Ensemble Kalman Filter Parameter Estimation of Ocean Optical Properties for Reduced Biases in a Coupled General Circulation Model

• Main Authors: V. Kitsios, P. Sandery, T. J. O’Kane, R. Fiedler
• Format: Article
• Language: English
• Published: American Geophysical Union (AGU) 2021-02-01
• Series: Journal of Advances in Modeling Earth Systems
• Subjects: coupled GCM; data assimilation; ensemble Kalman filter; model bias; parameter estimation
• Online Access: https://doi.org/10.1029/2020MS002252

Abstract Coupled general circulation models (GCM), and their atmospheric, oceanic, land, and sea‐ice components have many parameters.

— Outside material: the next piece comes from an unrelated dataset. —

DFT results

We ran DFT-r2SCAN on a Ti_Si center in Zr2Si (zirconium silicide) (I4/mcm, tetragonal) (1/8 substitution) and found that its lattice constant a is 6.626 Å, its lattice constant c is 5.378 Å, its mean distance from the doped site to its 10 nearest neighbours is 2.844 Å and its change in volume per atom is 1.411 %. We ran DFT-r2SCAN on intermetallic Mg3Y3Pd2Au (P-62m, hexagonal) and found that its lattice constant a is 7.498 Å, its lattice constant c is 4.061 Å, its density is 6.294 g/cm³, its mean distance to the nearest neighbour is 2.875 Å and its shortest distance between two atoms is 2.754 Å. When a Sb_Sn center in Sr2SnO4 (strontium tin oxide) (Pbam, orthorhombic) (1/4 substitution) is calculated with DFT-r2SCAN, the lattice constant a is 6.101 Å, the lattice constant b is 10.11 Å, the lattice constant c is 3.398 Å, the mean distance from the doped site to its 6 nearest neighbours is 2.146 Å and the change in volume per atom is 1.053 %. We ran r2SCAN+D3(BJ) on S2 Se1 Sn2 Te1 (Pm, monoclinic) and found that its lattice constant a is 6.230 Å, its lattice constant b is 3.826 Å, its lattice constant c is 6.602 Å, its density is 5.361 g/cm³, its mean distance to the nearest neighbour is 2.673 Å and its mean distance from Sn to its 6 nearest neighbours is 2.705 Å. When a Bi atom occupying an Al lattice site (site 2 of 2) in D022 titanium trialuminide (1 out of 27) is calculated with DFT-r2SCAN, the lattice constant a is 3.849 Å, the lattice constant c is 8.618 Å, the mean distance from the doped site to its 12 nearest neighbours is 2.929 Å and the change in volume per atom is 1.971 %. When intermetallic SrAg2Zn (R-3m, rhombohedral) is calculated with DFT-r2SCAN, the lattice constant a is 4.565 Å, the lattice constant c is 16.12 Å, the density is 6.312 g/cm³, the mean distance to the nearest neighbour is 2.824 Å and the shortest distance between two atoms is 2.690 Å. We ran DFT-r2SCAN on an Y_La center in LaTa2N4 (lanthanum tantalum nitride) (Cmcm, orthorhombic) (1/6 substitution) and found that its lattice constant a is 3.183 Å, its lattice constant b is 10.29 Å, its lattice constant c is 10.53 Å, its mean distance from the doped site to its 6 nearest neighbours is 2.447 Å and its change in volume per atom is -0.923 %. When a sheet of CoPtSe4 is calculated with DFT-r2SCAN, the lattice constant a is 3.507 Å, the lattice constant b is 6.110 Å and the height between the outermost atoms is 2.744 Å. We ran DFT-PBEsol on an Ag_Pd center (next to 12 Pd) in intermetallic CoPd3 (P4/mmm, tetragonal) (1/24 substitution) and found that its lattice constant a is 2.701 Å, its lattice constant c is 7.519 Å, its mean distance from the doped site to its 12 nearest neighbours is 2.768 Å and its change in volume per atom is 0.447 %. When intermetallic Nb4Mo (I4/m, tetragonal) is calculated with DFT-r2SCAN, the lattice constant a is 7.346 Å, the lattice constant c is 3.240 Å, the density is 8.883 g/cm³, the mean distance to the nearest neighbour is 2.786 Å and the shortest distance between two atoms is 2.786 Å. When In2S (indium sulfide) (R-3m, rhombohedral) is calculated with DFT-r2SCAN, the lattice constant a is 3.934 Å and the lattice constant c is 33.88 Å. We ran DFT-r2SCAN on Li substituting for Sn in cubic BaSnO3 (Pm-3m) (1 in 8) and found that its lattice constant a is 4.146 Å, its mean distance from the doped site to its 6 nearest neighbours is 2.149 Å and its change in volume per atom is 1.109 %. When a Na_Sr center in SrY2O4 (strontium yttrium oxide) (I4_1/amd, tetragonal) (1/4 substitution) is calculated with DFT-r2SCAN, the lattice constant a is 6.897 Å, the lattice constant c is 9.766 Å, the mean distance from the doped site to its 4 nearest neighbours is 2.401 Å and the change in volume per atom is -0.645 %. We ran r2SCAN+D3(BJ) on Ga5 In1 S1 Se5 (Cm, monoclinic) and found that its lattice constant a is 16.25 Å, its lattice constant b is 3.772 Å and its lattice constant c is 11.87 Å. When a 2D sheet of Ce1 H2 O6 P2 is calculated with DFT-PBEsol, the lattice constant a is 5.724 Å and the height between the outermost atoms is 6.226 Å. When SnS (P21/m) is calculated with r2SCAN+rVV10, the lattice constant a is 4.255 Å, the lattice constant b is 4.014 Å and the lattice constant c is 5.970 Å. We ran DFT-r2SCAN on a Re_Zn center in wurtzite ZnS (1/24 substitution) and found that its lattice constant a is 3.812 Å, its lattice constant c is 6.233 Å, its mean distance from the doped site to its 4 nearest neighbours is 2.317 Å and its change in volume per atom is 0.099 %. When As substituting for Ge in pyrite-type GeN2 (Pa-3) (1 in 8) is calculated with DFT-r2SCAN, the lattice constant a is 4.720 Å, the mean distance from the doped site to its 6 nearest neighbours is 2.091 Å and the change in volume per atom is 2.415 %. When a (001)-oriented film of intermetallic LaSn (thickness ≈ 13 Å) is calculated with DFT-PBEsol, the lattice constant a is 4.769 Å, the lattice constant b is 11.84 Å, the mean distance to the nearest neighbour is 3.105 Å and the height between the outermost atoms is 11.18 Å. When Nb7Mo (P4/mmm) is calculated with DFT-r2SCAN, the lattice constant a is 3.273 Å and the lattice constant c is 13.19 Å. We ran DFT-r2SCAN on a Ga_Cd center (next to 4 Te) in Cd2 S2 Te3 Zn3 (Cm, monoclinic) (1/6 substitution) and found that its lattice constant a is 7.326 Å, its lattice constant b is 4.230 Å, its lattice constant c is 17.69 Å, its mean distance from the doped site to its 4 nearest neighbours is 2.703 Å and its change in volume per atom is -0.404 %. When S1 Se5 Zn6 (Pmm2, orthorhombic) is calculated with DFT-HSE06, the lattice constant a is 4.000 Å, the lattice constant b is 12.00 Å and the lattice constant c is 5.648 Å. We ran DFT-r2SCAN on MnPt4PdAs (manganese platinum palladium arsenide) (P4/mmm, tetragonal) and found that its lattice constant a is 3.948 Å and its lattice constant c is 7.070 Å. When a Ga_Cu center (site 1 of 2) in kesterite-type Cu2ZnGeS4 (1/8 substitution) is calculated with DFT-r2SCAN, the lattice constant a is 5.365 Å, the lattice constant c is 10.64 Å and the change in volume per atom is 3.313 %. When a Ge_Si center in CaRuPtSi2 (calcium ruthenium platinum silicide) (I-4m2, tetragonal) (1/10 substitution) is calculated with DFT-r2SCAN, the lattice constant a is 4.103 Å, the lattice constant c is 10.08 Å, the mean distance from the doped site to its 5 nearest neighbours is 2.489 Å and the change in volume per atom is 0.731 %. We ran r2SCAN+D3(BJ) on a Cd_Ga center (site 2 of 4) in Ga4 S1 Se3 (P-6m2, hexagonal) (Cd doping level: 3.12%) and found that its lattice constant a is 3.730 Å, its lattice constant c is 31.50 Å, its mean distance from the doped site to its 4 nearest neighbours is 2.514 Å and its change in volume per atom is -0.137 %. When an As_Pd center in MoSi2-type Ti2Pd (1/9 substitution) is calculated with DFT-r2SCAN, the lattice constant a is 3.129 Å, the lattice constant c is 9.786 Å, the mean distance from the doped site to its 8 nearest neighbours is 2.717 Å and the change in volume per atom is 0.229 %. When In substituting for Co in CsCl-type CoSi (Pm-3m) (12.5% In) is calculated with DFT-PBEsol, the lattice constant a is 2.837 Å, the mean distance from the doped site to its 8 nearest neighbours is 2.615 Å and the change in volume per atom is 9.309 %. When P substituting for Si (site 1 of 4) in Ge3Si (P3m1) (1 in 12) is calculated with DFT-r2SCAN, the lattice constant a is 3.963 Å, the lattice constant c is 25.87 Å, the mean distance from the doped site to its 4 nearest neighbours is 2.397 Å and the change in volume per atom is -0.242 %. We ran DFT-r2SCAN on a Ti_Al center in AlB2 (aluminum boride) (P6/mmm, hexagonal) (1/24 substitution) and found that its lattice constant a is 2.989 Å, its lattice constant c is 3.280 Å, its mean distance from the doped site to its 12 nearest neighbours is 2.409 Å and its change in volume per atom is 0.069 %. We ran DFT-r2SCAN on Cr substituting for Ti in HfTi2N (Cmmm) (1 in 18) and found that its lattice constant a is 4.589 Å, its lattice constant b is 8.417 Å, its lattice constant c is 3.034 Å, its mean distance from the doped site to its 2 nearest neighbours is 1.961 Å and its change in volume per atom is -1.137 %. We ran DFT-r2SCAN on intermetallic Ti3Co2Li3 (P-62m, hexagonal) (remark: doubtful) and found that its lattice constant a is 6.856 Å.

Some parameters determine the numerics of the dynamical core, while others are based on our current understanding of the physical processes being simulated. Many of these parameters are poorly known, often globally defined, and are subject to pragmatic choices arising from a complex interplay between grid resolution and inherent model biases. To address this problem, we use an ensemble transform Kalman filter, to estimate spatiotemporally varying maps of ocean albedo and shortwave radiation e‐folding length scale in a coupled climate GCM. These parameters are designed to minimize the error between short term (3–28 days) forecasts of the climate model and a network of real world atmospheric, oceanic, and sea‐ice observations. The data assimilation system has an improved fit to observations when estimating ocean albedo and shortwave e‐folding length scale either individually or simultaneously. However, only individually estimated maps of shortwave e‐folding length scale are also shown to systematically reduce bias in longer multiyear climate forecasts during an out‐of‐sample period. The bias of the multiyear forecasts is reduced for parameter maps determined from longer DA cycle lengths.